As a DM its your responsibility to make sure the players are having fun, getting challenging encounters and so forth.

That includes maintaining mechanical balance, ensuring all players get a chance to shine and that no-one hogs the limelight, using the CR and XP budgeting system, spending time designing encoutners and adventures and so forth.

In fact, I say it isn't the DMs fault the heroes does not get 6-8 encounters a day. It is the rules that fail to provide her with enough support.

What radditional rules support do you need exactly to enforce a longer AD, or a different encounter paradigm that the DMG doesnt give you?
 

Azurewraith

Explorer
You dont have to tell your players anything. Time your adventures (either with a reward for completing them by time X or a penalty/ mission failure for failing to do so). They know in advance how long they have, and will naturally pace themselves accordingly..

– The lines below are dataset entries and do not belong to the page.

Simulation summary

PBEsol gives NiAs-type SnCu (No. 194) a theoretical electronic band gap of 0.0 eV.
r2SCAN predicts that CaZn2SnSi (I-4m2) has a ρ_0λ along c of 127.6 10⁻¹⁶ Ω m².
PBEsol predicts that Er₂BiTe (No. 166) (constrained to the Y₂BiTe lattice) has a mean density of states in a window of roughly ±0.2 eV centred on E_F of 3.759 states/eV per atom, a mean magnitude of the group velocity on the Fermi surface of 0.363 10⁵ m/s, an electron spin polarization in an energy window around E_F of -96.86 % and a maximum local spin moment of 2.485 μB.
HSE06 gives Zr₄GaZnC₂ (No. 187) a mean density of states in a window of roughly ±0.2 eV centred on E_F of 0.455 states/eV per atom, a Voigt–Reuss–Hill shear modulus of 58.83 GPa, a VRH Young's modulus of 152.4 GPa, an elastic stiffness c11 of 273.2 GPa, an elastic stiffness c12 of 78.18 GPa and an elastic stiffness c13 of 57.21 GPa.
optB88-vdW gives LaPd₂Si (No. 166) a ΔE_f of -0.8 eV atom⁻¹.
PBEsol predicts that InB₃N₄ (No. 215) (12 GPa) has a minimum optical phonon frequency ω_min at the Γ point (imaginary modes negative) of 275.2 cm-1, an average lattice thermal conductivity at 300 K of 27.95 W/mK and an isotopically pure lattice thermal conductivity κ_pure at 300 K, averaged over x, y and z of 28.40 W/mK.
PBEsol+D3(BJ) predicts that KNa2AsO4 (I-42m) has a theoretical direct band gap of 3.918 eV.
PET-MAD-S 1.6 (machine-learned potential) predicts that BaCuIn (P-6m2) (remark: without LO-TO splitting) has an ω_max(Γ) of 149 cm-1.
[r2SCAN+rVV10] CrMnAsF (space group P4/nmm): calculated bandgap = 0.00 eV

[rev-vdW-DF2] Ge2Bi2Te5 in R3m, #160, under biaxial strain of +2% in the (0001) plane: energy relative to the unstrained structure = 5.244 meV/atom, average in-plane stress (σxx + σyy)/2 (tensile > 0) = 1.311 GPa
[DFT (PBE)] Ru3Co2Cu in Pm, -2% uniaxial strain along [010]: average volume per atom = 12.5 A^3/atom
[DFT (PBE)] NaH6TeO6F in R3, #146, [0001] axis strained uniaxially by -1.6%: a-axis length = 6.162 Å, c-axis lattice parameter = 13.29 Å, ρ = 3.098 g/cm^3, average distance from each atom to its closest neighbor = 1.203 Å, d_min(F–first shell) = 1.502 Å, longest F–neighbour distance in the first coordination sphere = 1.502 Å
[DFT (PBE)] YSc2InN4 (yttrium scandium indium nitride) in P4mm, #99: elastic stiffness coefficient c13 = 110.3 GPa, elastic stiffness coefficient c33 = 244.1 GPa, elastic stiffness coefficient c44 = 122.7 GPa
[PET-OMat-S (machine-learned potential)] Pt3PdGeSi3 in Pm, +1.5% biaxial strain in the (100) plane: average volume per atom = 15.8 A^3/atom
[DFT (PBEsol)] CoSi in P4/mmm: ρ = 6.868 g/cm^3, average distance from each atom to its closest neighbor = 2.395 Å, a-axis length = 2.677 Å, c-axis lattice parameter = 2.936 Å, ⟨dNN⟩ (Si site, 12-fold coordination) = 2.489 Å; vs experimental value: CoSi (cubic, P213): density = 6.6 g/cm³
[DFT (PBEsol)] InPN2 in P3m1: ΔHf = 0.22 eV/atom
[DFT (PBE)] TiSSe, freestanding sheet: average distance from each atom to its closest neighbor = 2.470 Å, out-of-plane distance between the outermost atoms = 2.967 Å, a-axis length = 3.477 Å, ⟨dNN⟩ (Ti site, 6-fold coordination) = 2.498 Å
[r2SCAN meta-GGA] Sr2TiFeO6 in P4/mmm, on the lattice of Sr2RuFeO6: density of states N(E) averaged over approximately EF ± 0.2 eV = 0.088 states/eV per atom, degree of spin polarisation around EF = 51.41 %, largest local magnetic moment (spin contribution) = 3.127 Bohr magnetons
[HSE06 hybrid DFT] Bi2ScAlO6 (bismuth scandium aluminum oxide) in P4/mmm, #123: calculated E_gap = 1.84 eV
[PET-OMat-S (machine-learned potential)] Ti2WPtSi4 (titanium tungsten platinum silicide) in Pm, #6: ΔHf = -0.42 eV/atom
[PBE+D3(BJ)] AlCl3 (aluminum chloride) in C2/m, #12, ε_biax = +1.5% in the (001) plane, all other strains zero: calculated direct gap Eg,dir = 5.182 eV
[DFT (PBEsol)] WTaO4 (tungsten tantalum oxide) in P-42_1m, #113, fixed WIrO4 cell: calculated E_gap = 0.00 eV
[SevenNet-0 (machine-learned potential)] AuCu3-type ThSn3: polycrystalline longitudinal elastic wave velocity vl = 2.863 km/s, vt (polycrystal) = 1.079 km/s, Debye temperature derived from elastic moduli = 121.6 K
[SevenNet-l3i5 (machine-learned potential)] AuSn2In2 in C222: average volume per atom = 26.0 A^3/atom
[DFT (PBEsol)] GaSbSeTe2, freestanding sheet: average distance from each atom to its closest neighbor = 2.823 Å, out-of-plane distance between the outermost atoms = 6.593 Å, a-axis length = 4.033 Å, ⟨dNN⟩ (Ga site, 6-fold coordination) = 2.777 Å
[DFT (PBEsol)] CuPt-ordered In0.5Al0.5P in R3m, #160 (remark: without LO-TO splitting): maximum zone-center phonon frequency (no LO-TO splitting) = 418 cm⁻¹
[DFT (PBEsol)] Hg2MgHfSe4 (mercury magnesium hafnium selenide) in P-3m1, #164: average volume per atom = 25.8 A^3/atom
[r2SCAN meta-GGA] intermetallic Fe2CoNi in Amm2, #38 (remark: doubtful: it relaxed to a cell whose proportions differ from the given one's by over 8%): density of states N(E) averaged over approximately EF ± 0.4 eV = 0.766 states/eV per atom, degree of spin polarisation around EF = -65.32 %, largest local magnetic moment (spin contribution) = 3.086 Bohr magnetons
[PBE+D3(BJ)] ordered Cd0.5Hg0.5Br2 in C2/m, #12, fixed CdHgCl4 cell (remark: doubtful): harmonic mean of the directional hole effective masses = 0.750 mₑ
[PBE+U] LaNi2VO7 in Pmmn: ΔHf = -1.94 eV/atom
[DFT (PBEsol)] rhombohedral BiFeO3: largest local magnetic moment (spin contribution) = 3.389 Bohr magnetons; vs experimental value: ordered moment = 3.9 μB (for Fe, give or take 0.2, including the spin that spreads onto neighbouring oxygen, at 5 K, by inelastic neutron scattering, on a single crystal)
[GFN1-xTB (tight binding)] ordered W0.75Mo0.25Se2 in Imm2, #44, under biaxial strain of +0.5% in the (001) plane (remark: doubtful): electron effective mass m* = 0.77 mₑ
[revPBE] GeTi2VO8 in Cmm2, #35 (remark: doubtful: it includes the strain energy of another functional's geometry): ΔHf = -2.41 eV/atom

My issue with this is that if 50% of your adventures become time based they lose the feel of being rushed and hard pressed to "just another day at the office" also it could just be me but I prefer to have more subtle penalties(for lack of a better word) taking to long etc. If I'm throwing a explicit time restriction I want it to be a race and a frantic one the sort of ill stay here and hold the line you guys go affair.

I just want to put it out there that I'm not knocking yours or anyone's play style. I know things can seem overly aggressive in text form.